*** PAGE EXCERPT Section Begins ***

However, there is something else worrying as well. By looking at the results in the log file:
accumulated results ABS integral = 0.5385E-10 +/- 0.7298E-13 ( 0.136 %)
accumulated results Integral = 0.2442E-11 +/- 0.6376E-13 ( 2.611 %)
accumulated results Virtual = 0.1518E-11 +/- 0.1351E-12 ( 8.901 %)
accumulated results Virtual ratio = -.4504E+02 +/- 0.1745E-01 ( 0.039 %)
accumulated results ABS virtual = 0.1082E-09 +/- 0.1338E-12 ( 0.124 %)
accumulated results Born*ao2pi = 0.5401E-13 +/- 0.1457E-15 ( 0.270 %)
it seems to me that the contribution from the virtual corrections is large and that there are very large cancelations in that virtual. (The integral of the absolute value of the virtual corrections is twice as large as the integral of the absolute value of the total integrand). This really suggest that there is either a serious problem with the renormalisation scale used for this process (could be: it's set automatically in the FxFx scheme, which has not really been tested in such an extreme request on the invariant mass of the leptons), or a real problem with the stability of the virtual corrections. The latter might be a problem, given that you have some phase-space points that even with quadruple precision were still marked as unstable.

*** PAGE EXCERPT Section Ends ***

* EXERCISE DESCRIPTION:
Using the text on the virtual corrections, answer the following:
(a) What percentage is given in parentheses on the line that starts "accumulated results Virtual ratio"?
(b) In which scheme is the renormalisation scale set automatically?
(c) With what precision were some phase-space points still marked as unstable?

*** DATASET RECORDS Section Begins ***

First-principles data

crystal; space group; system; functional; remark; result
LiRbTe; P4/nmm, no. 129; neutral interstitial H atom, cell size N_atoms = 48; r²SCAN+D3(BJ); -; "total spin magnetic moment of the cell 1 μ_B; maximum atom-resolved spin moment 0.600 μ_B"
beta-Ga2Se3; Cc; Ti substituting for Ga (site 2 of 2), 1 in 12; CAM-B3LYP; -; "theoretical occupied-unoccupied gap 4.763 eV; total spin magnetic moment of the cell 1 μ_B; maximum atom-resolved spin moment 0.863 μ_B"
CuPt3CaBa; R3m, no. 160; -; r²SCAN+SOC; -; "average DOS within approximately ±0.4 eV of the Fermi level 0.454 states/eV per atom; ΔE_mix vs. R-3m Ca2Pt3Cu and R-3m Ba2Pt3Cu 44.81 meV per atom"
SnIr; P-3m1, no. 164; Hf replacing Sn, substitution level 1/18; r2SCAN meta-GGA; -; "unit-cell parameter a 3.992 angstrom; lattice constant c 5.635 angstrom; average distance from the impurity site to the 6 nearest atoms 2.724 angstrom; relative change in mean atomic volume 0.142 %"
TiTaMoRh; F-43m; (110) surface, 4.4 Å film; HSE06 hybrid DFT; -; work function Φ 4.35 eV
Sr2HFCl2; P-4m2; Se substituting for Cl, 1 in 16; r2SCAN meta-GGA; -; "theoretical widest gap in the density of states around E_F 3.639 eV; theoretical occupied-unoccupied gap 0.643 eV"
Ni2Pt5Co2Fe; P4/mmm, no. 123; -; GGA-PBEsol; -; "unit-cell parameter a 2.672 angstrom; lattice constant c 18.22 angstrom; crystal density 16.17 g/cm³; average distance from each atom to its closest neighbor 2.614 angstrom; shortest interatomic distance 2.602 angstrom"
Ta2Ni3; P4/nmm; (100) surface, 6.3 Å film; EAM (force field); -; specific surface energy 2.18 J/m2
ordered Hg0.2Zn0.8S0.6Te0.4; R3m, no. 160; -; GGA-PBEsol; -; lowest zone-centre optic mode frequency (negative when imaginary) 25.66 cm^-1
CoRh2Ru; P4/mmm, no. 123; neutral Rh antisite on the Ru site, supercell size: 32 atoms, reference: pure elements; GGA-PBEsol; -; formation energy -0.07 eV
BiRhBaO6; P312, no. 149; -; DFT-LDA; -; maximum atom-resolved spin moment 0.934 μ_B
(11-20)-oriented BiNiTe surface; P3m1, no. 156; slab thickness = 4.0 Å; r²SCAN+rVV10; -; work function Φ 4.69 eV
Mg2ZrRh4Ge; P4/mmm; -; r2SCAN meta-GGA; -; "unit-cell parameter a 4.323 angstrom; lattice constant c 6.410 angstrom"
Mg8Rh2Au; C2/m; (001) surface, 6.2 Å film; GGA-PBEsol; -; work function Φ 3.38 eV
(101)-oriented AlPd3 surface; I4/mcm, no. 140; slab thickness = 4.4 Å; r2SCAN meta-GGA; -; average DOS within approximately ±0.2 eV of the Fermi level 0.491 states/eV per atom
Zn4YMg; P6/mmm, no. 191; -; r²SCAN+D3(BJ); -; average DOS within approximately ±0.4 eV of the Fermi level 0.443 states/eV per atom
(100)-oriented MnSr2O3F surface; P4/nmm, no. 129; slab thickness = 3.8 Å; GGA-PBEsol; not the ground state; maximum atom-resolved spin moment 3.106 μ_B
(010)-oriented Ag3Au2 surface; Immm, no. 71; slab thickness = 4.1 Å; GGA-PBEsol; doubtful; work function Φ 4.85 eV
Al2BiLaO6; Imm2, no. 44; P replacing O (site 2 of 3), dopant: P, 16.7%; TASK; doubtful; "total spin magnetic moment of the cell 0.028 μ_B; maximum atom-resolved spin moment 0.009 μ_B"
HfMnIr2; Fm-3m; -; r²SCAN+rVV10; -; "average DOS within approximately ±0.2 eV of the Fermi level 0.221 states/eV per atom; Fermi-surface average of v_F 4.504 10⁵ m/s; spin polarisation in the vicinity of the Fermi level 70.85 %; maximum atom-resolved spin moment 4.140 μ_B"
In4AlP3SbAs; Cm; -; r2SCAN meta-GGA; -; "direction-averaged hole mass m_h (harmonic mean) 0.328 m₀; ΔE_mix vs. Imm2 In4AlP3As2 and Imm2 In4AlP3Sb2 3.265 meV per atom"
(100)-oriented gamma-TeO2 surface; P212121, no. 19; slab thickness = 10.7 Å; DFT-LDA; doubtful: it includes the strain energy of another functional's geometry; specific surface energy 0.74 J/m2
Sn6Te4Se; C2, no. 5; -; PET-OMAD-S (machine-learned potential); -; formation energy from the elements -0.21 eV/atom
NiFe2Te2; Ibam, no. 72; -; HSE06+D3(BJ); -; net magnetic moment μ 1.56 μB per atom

*** DATASET RECORDS Section Ends ***

* SOLVED EXERCISE:
(a) 0.039 %
(b) The FxFx scheme
(c) Quadruple precision